Place-based integrated projects

The Queensland Government is funding over $13 million to continue the Queensland Reef Water Quality Program (QRWQP) investment in place-based approaches across the Great Barrier Reef catchment.

Reef Place-Based Integrated Projects (2023–2026)

The Reef Place-Based Integrated Projects initiative, which will see an investment of up to $5.5 million, seeks to help improve Reef water quality and add value to whole-of-catchment and local economies across a range of cross-sector settings.

Like all place-based projects, community, industry, and other stakeholders will have the opportunity to design and deliver the projects in a way that responds to local needs, issues, and opportunities.

In addition to supporting water quality, land management and environmental outcomes, the projects will promote skills and jobs, regional growth, and enduring legacy outcomes across the Reef catchment.

Projects may focus on a variety of opportunities from agricultural land and catchment management, landscape remediation to natural capital, agricultural supply chains, and circular economy opportunities.
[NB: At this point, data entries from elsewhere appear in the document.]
Simulation summary

CdAg₂GeTe₄ (I4̄, No. 82), temperature: 300
functional: PBEsol
remark: without scattering by electrons
phonon thermal conductivity κph in the best heat-conducting direction at 300 K (Boltzmann transport, PBEsol functional): 1.41 W/m-K
orientation-averaged κph at 300 K with all elements monoisotopic, from PBEsol Boltzmann transport: 1.40 W/m-K
phonon thermal conductivity in the a direction at 300 K from the BTE with PBEsol force constants: 1.39 W/m-K
BTE-calculated LTC parallel to the b axis at 300 K using the PBEsol functional: 1.39 W/m-K
PBEsol phonon thermal conductivity in the c direction at 300 K from the Boltzmann transport equation: 1.41 W/m-K

NdSCl (P2₁/c, No. 14)
functional: r2SCAN+rVV10
bulk modulus B: 49 GPa

wurtz-stannite CdLi₂GeS₄
functional: r2SCAN+rVV10
bulk modulus B: 45 GPa

(110)-oriented zincblende InP surface
functional: r2SCAN
surface formation energy: 0.72 J/m^2
experimental value: surface energy = 0.86 J/m² (single crystal, (110) face, indentation bend fracture)

ScLiGe₂O₆ pyroxene
functional: r2SCAN
bulk modulus B: 90 GPa
experimental value: ScLiGe2O6 (P21/c): bulk modulus = 85.6 GPa (single crystal, single-crystal X-ray diffraction in a diamond-anvil cell)

Pr₃O₄Br (Cmcm, No. 63)
functional: r2SCAN+rVV10
bulk modulus B: 99 GPa

Ta₂NaRbO₆ (P4/mmm, No. 123)
functional: r2SCAN
net magnetization: 0.00 Bohr magnetons per atom

(101̄0)-oriented GaTmO₃ surface (P6₃cm, No. 185)
functional: r2SCAN
surface formation energy: 1.25 J/m^2

Li₄Ni₃FeP₄O₁₆ (Pm, No. 6)
functional: r2SCAN+U
density: 3.81 g cm⁻³
energy above the lowest-energy combination of other phases: 2 meV atom⁻¹

PtNiGe₂ (P2₁/m, No. 11)
functional: Eliashberg theory (on r2SCAN's linear response, with PBEsol's spin-orbit correction)
γ (r2SCAN, with SOC correction if any): 4.68 mJ/(mol K²)
anisotropic Migdal–Eliashberg critical temperature Tc (r²SCAN, SOC-corrected where applicable): 0.1 K
electron-phonon coupling constant λ: 0.37
superconducting critical temperature Tc from the isotropic Eliashberg equations: 0.1 K
clean-limit London penetration depth: 51 nm
clean-limit coherence length (r2SCAN, with any SOC correction): 4991 nm

BeMgGe₂As₄ (I4̄, No. 82)
functional: strained cells' levels (r2SCAN, without spin-orbit coupling)
hole deformation potential Ξh: 2.2 eV

Pd4Cu3Al2 (I4/mmm), (116) surface
functional: PBEsol
workfunction: 4.61 eV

Pb on InGaAs2(001) by r2SCAN with HSE06 band edges (remark: this method failed a lab check: a barrier's change between two contacts on one III–V crystal; this method failed a lab check: a barrier's change between two nitrides or other such compounds on Si or Ge) -> barrier height ΦBn 0.12 eV, barrier height ΦBp 0.40 eV
baddeleyite-type ZrO₂ (001) covered by Sb (0001) by r2SCAN+rVV10 with HSE06 band edges -> barrier height ΦBn 1.53 eV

bare Cu(111) versus amorphous Si3N4 with 4.3 NH2 and 4.3 NH per nm², initial uptake of tetrakis(tert-butoxo)hafnium after the inhibitor aniline (100 Pa; a layer with a one-molecule gap in each cell wherever it stays), P_prec = 10 Pa; transition-state theory on r2SCAN+rVV10 (no better than guessing on published processes) (remark: this method missed its lab check on sticking probabilities; first steps on ideal surfaces, not a film's selectivity; one patch of a glass that a learned potential made; the limits are for a further step that takes 1 s or no time; the slab has a lower form; this approach missed its lab check on selectivity; uptake on Cu(111) is rough); lower limit of the common logarithm of the Cu(111)-to-Si3N4 uptake-rate ratio at 350 °C -1.1; upper limit of the common logarithm of the uptake rate on Cu(111) divided by that on Si3N4, 350 °C 2.6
BaZnP2Se6 (P312, #149) by HSE06 -> atomic volume 29.1 A^3/atom
SrCa3Al3Si5 (Pmm2, #25) by r2SCAN -> atomic volume 22.1 A^3/atom
LN-type zinc metastannate by r2SCAN -> atomic volume 11.3 A^3/atom
Ti7SiO16 (R32) by r²SCANh -> atomic volume 9.5 A^3/atom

The initiative is being delivered in two stages with the first stage focusing on developing regional collaboration by facilitating conversations between diverse stakeholders and sectors.

The second stage will be project design and delivery.

Atherton Tablelands Integrated Collaboration

The Queensland Government and Sustainable Table have each committed $1.5 million toward the Atherton Tablelands Integrated Collaboration, a unique partnership to promote regenerative horticulture and Reef water quality outcomes.

Delivered by Sustainable Table from 2023–2028, the project

  • uses a grassroots approach to engage and support horticulture land managers across the Atherton Tablelands to encourage uptake of regenerative horticulture practices tailored to the local system and environment
  • aims to develop an integrated food hub in the Cairns region, creating links across the agricultural supply chain and a closed-looped economy.

Burdekin Major Integrated Project: Landholder’s Driving Change (phase 2)

The Queensland Government has committed $3 million towards the second phase of the Burdekin Major Integrated Project (Burdekin MIP). This investment will continue to:

  • engage graziers, other land managers and the community to reduce sediment run-off
  • develop better understanding of land management and local water quality.

Burdekin Major Integrated Project Gully Maintenance and Monitoring

The Burdekin Major Integrated Project Gully Maintenance and Monitoring   will see over $500,000 invested into monitoring and maintenance of the 24 gullies remediated as part of the Burdekin MIP for three years until 2025. Learnings on the long-term effectiveness and maintenance of gully remediation works will be shared with groups undertaking similar on ground projects.

Wet Tropics Local Scale Monitoring Program (phase 2)

The $3 million Wet Tropics Local Scale Monitoring Program focuses on water quality monitoring at sub catchment level, paddock demonstration sites and catchment repair monitoring in the Tully and Johnstone catchments.

The program will work in cooperation with the Great Barrier Reef Foundation Reef Trust Partnership Tully Johnstone Regional Water Quality Program to prevent dissolved inorganic nitrogen from entering the Reef.

The program will continue to monitor and engage landholders and the local community to better understand the impact of land management practices on local water quality.

Major Integrated Projects in the Burdekin and Wet Tropics (2017–2021)

The Burdekin and Wet Tropics Major Integrated Projects (MIPs) (2017-2021) were two major place-based projects that worked with agricultural producers, landholders and the local community to test a range of tools and approaches to improve water quality by reducing nutrients, sediment and pesticides flowing into waterways in the Burdekin and Wet Tropics regions.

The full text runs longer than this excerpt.